Parents shouldn't be blamed
This blog talks about:
We are humans, we feel, think, and behave in certain ways. There are days when we feel exhausted, irritated, and angry. There are days when we feel depressed, sad, and withdrawn. There are also those days when we feel happy, excited, and cheerful. And there are even those days when we feel all of this in one day. It is especially more common when we become parents.
Parenting is the most challenging role we perform as humans. And more often than not, parents are blamed for all that goes wrong. They are blamed for the crying infant, the low scoring student, the neurotic teenager, and even for the vulnerable adult. As always it is easier to blame than address the issue and deal with it. And during this continuous act of blaming the parents, we tend to forget the humans behind the parents.
But what happens when someone becomes a parent? The human who until now was living their own feelings, thoughts and actions is now also living the feelings, thoughts and actions of another human. Becoming a parent can be the most beautiful feeling any human can experience in their whole life. And despite that, parents are blamed. Because it is easier to blame than to offer the right help.
It is this game of blame that often results in children saying "My parents don't get me at all", "I don't tell my parents anything, otherwise they always start lecturing", and parents saying something along the lines of "He never tells us anything, what can we do", "I have no influence over my 16 year old boy, he never listens to me at all", "We have given up on her, she is just so stubborn", "He rarely sits with us and spends much of the time in his room whenever he is home."

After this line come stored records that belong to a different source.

Simulation summary

crystal  space group  case  theory  remark  result  expt.
intermetallic CrAu$_{5}$  C2/m  -2% uniaxial strain along [001]  DFT (r2SCAN)  -  density of states within about 0.4 eV of the Fermi level 0.346 states/eV per atom; largest spin moment on one atom 3.884 μB  -
Rb$_{2}$PbSb$_{2}$ (rubidium lead antimonide)  Ibam  -  DD-RSH-CAM  -  computed smallest direct gap 1.026 eV  -
theta-Al$_{2}$O$_{3}$  -  +2.25% shear strain between [100] and [010]  mBEEF  -  computed band gap 5.82 eV  unstrained Al2O3 (θ, C2/m): band gap 7.4 eV
In$_{4}$Al$_{2}$P$_{3}$Sb$_{2}$As  R3  -0.75% biaxial strain in the (10-10) plane  vdW-DF2  -  energy relative to the unstrained cell 0.887 meV/atom; mean in-plane stress, positive in tension -0.629 GPa  -
C$_{8}$H$_{6}$Te$_{2}$  P2$_{1}$/c  -  HSE06+D3  -  computed band gap 2.81 eV  -
intermetallic Cr$_{13}$CoIr$_{2}$  P4/mmm  -  MACE-MPA-0 (machine-learned potential)  -  shear modulus (Hill average) 97.53 GPa; Young's modulus (Hill average) 246.9 GPa; elastic constant C11 272.1 GPa; elastic constant C12 126.3 GPa; elastic constant C13 125.5 GPa; elastic constant C33 282.3 GPa  -
YAlO$_{2}$S  P4mm  -2.4% biaxial strain in the (001) plane  TASK  -  median energy of the optical transitions 9.824 eV  -
Ti$_{3}$Se$_{2}$Te$_{4}$  P$\bar{6}$m2  -  hybrid DFT (HSE06)  doubtful  computed band gap 0.23 eV  -
Rb$_{2}$MgCl$_{2}$Br$_{2}$  I4/mmm  -  SevenNet-l3i5 (machine-learned potential)  -  volume 32.0 Å³/atom  -
CoB$_{2}$O$_{4}$  C2/c  spins up-up-down-down  DFT (r2SCAN)  -  net moment 0.00 μB/atom  -
intermetallic CrPd$_{3}$  I4/mmm  at 7.5 GPa  DFT (PBEsol)  -  volume 13.6 Å³/atom  -
alpha-Mg$_{2}$V$_{2}$O$_{7}$  P2$_{1}$/c  -2% uniaxial strain along [010]  r2SCAN+D3(BJ)-ATM  -  volume 11.5 Å³/atom  unstrained Mg2V2O7 (P21/c): volume 11.74 Å³/atom (diffraction)
Ag$_{5}$HCl$_{4}$  I4/mmm  -  DFT (PBEsol)  -  shear modulus (Hill average) 6.79 GPa; Young's modulus (Hill average) 19.33 GPa; elastic constant C11 67.58 GPa; elastic constant C12 54.16 GPa; elastic constant C13 32.58 GPa; elastic constant C33 39.81 GPa  -
BaIn$_{2}$O$_{4}$ (barium indium oxide)  P2$_{1}$/m  +1.6% biaxial strain in the (100) plane  TPSSh  -  computed band gap 3.15 eV  unstrained BaIn2O4 (monoclinic, P21/c): band gap 2.8 eV (powder, diffuse reflectance)
intermetallic Ca$_{5}$Au$_{4}$Tl  P4/mmm  -  SevenNet-0 (machine-learned potential)  -  elastic constant C44 15.49 GPa; Poisson's ratio (Hill average) 0.353; longitudinal speed of sound in a polycrystal 2.856 km/s; transverse speed of sound in a polycrystal 1.360 km/s; elastic Debye temperature 155.2 K  -
Nb2Co3Al3  P4mm  +0.75% uniaxial strain along [110]  v2-sregTM  -  density of states within about 0.2 eV of the Fermi level 0.707 states/eV per atom  -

Isn't it sad that potentially one of the most beautiful intimate relationships which we can experience as humans generally suffers from such bad blood? I often wonder what happens which distances the children from parents and in the end both get blamed when neither should be blamed. Because all blaming does is further increase the distance, build up resentment and weaken the ability to reconnect.
So what can we do instead?
No matter the issue, whether it is lack of communication, mutual understanding, or disinterest in the parent-child connection, the only way forward is to address the feelings, thoughts and behaviour of the humans behind the parents and the humans behind the kids.
This means listening without immediately fixing. It means parents acknowledging "I'm overwhelmed too" instead of pretending to have all the answers. It means children hearing "I'm trying my best, even when I mess up" without feeling guilty. It means family members sitting together and simply saying "I want to understand you better. Can we try again?"
Because here's the truth: when we stop blaming and start seeing each other as humans navigating life together, something shifts. The distance shrinks. The resentment softens. And that beautiful, intimate relationship we're all longing for becomes possible again.
Maybe the question isn't "who's to blame?" Maybe the real question is "how can we help each other be better humans?"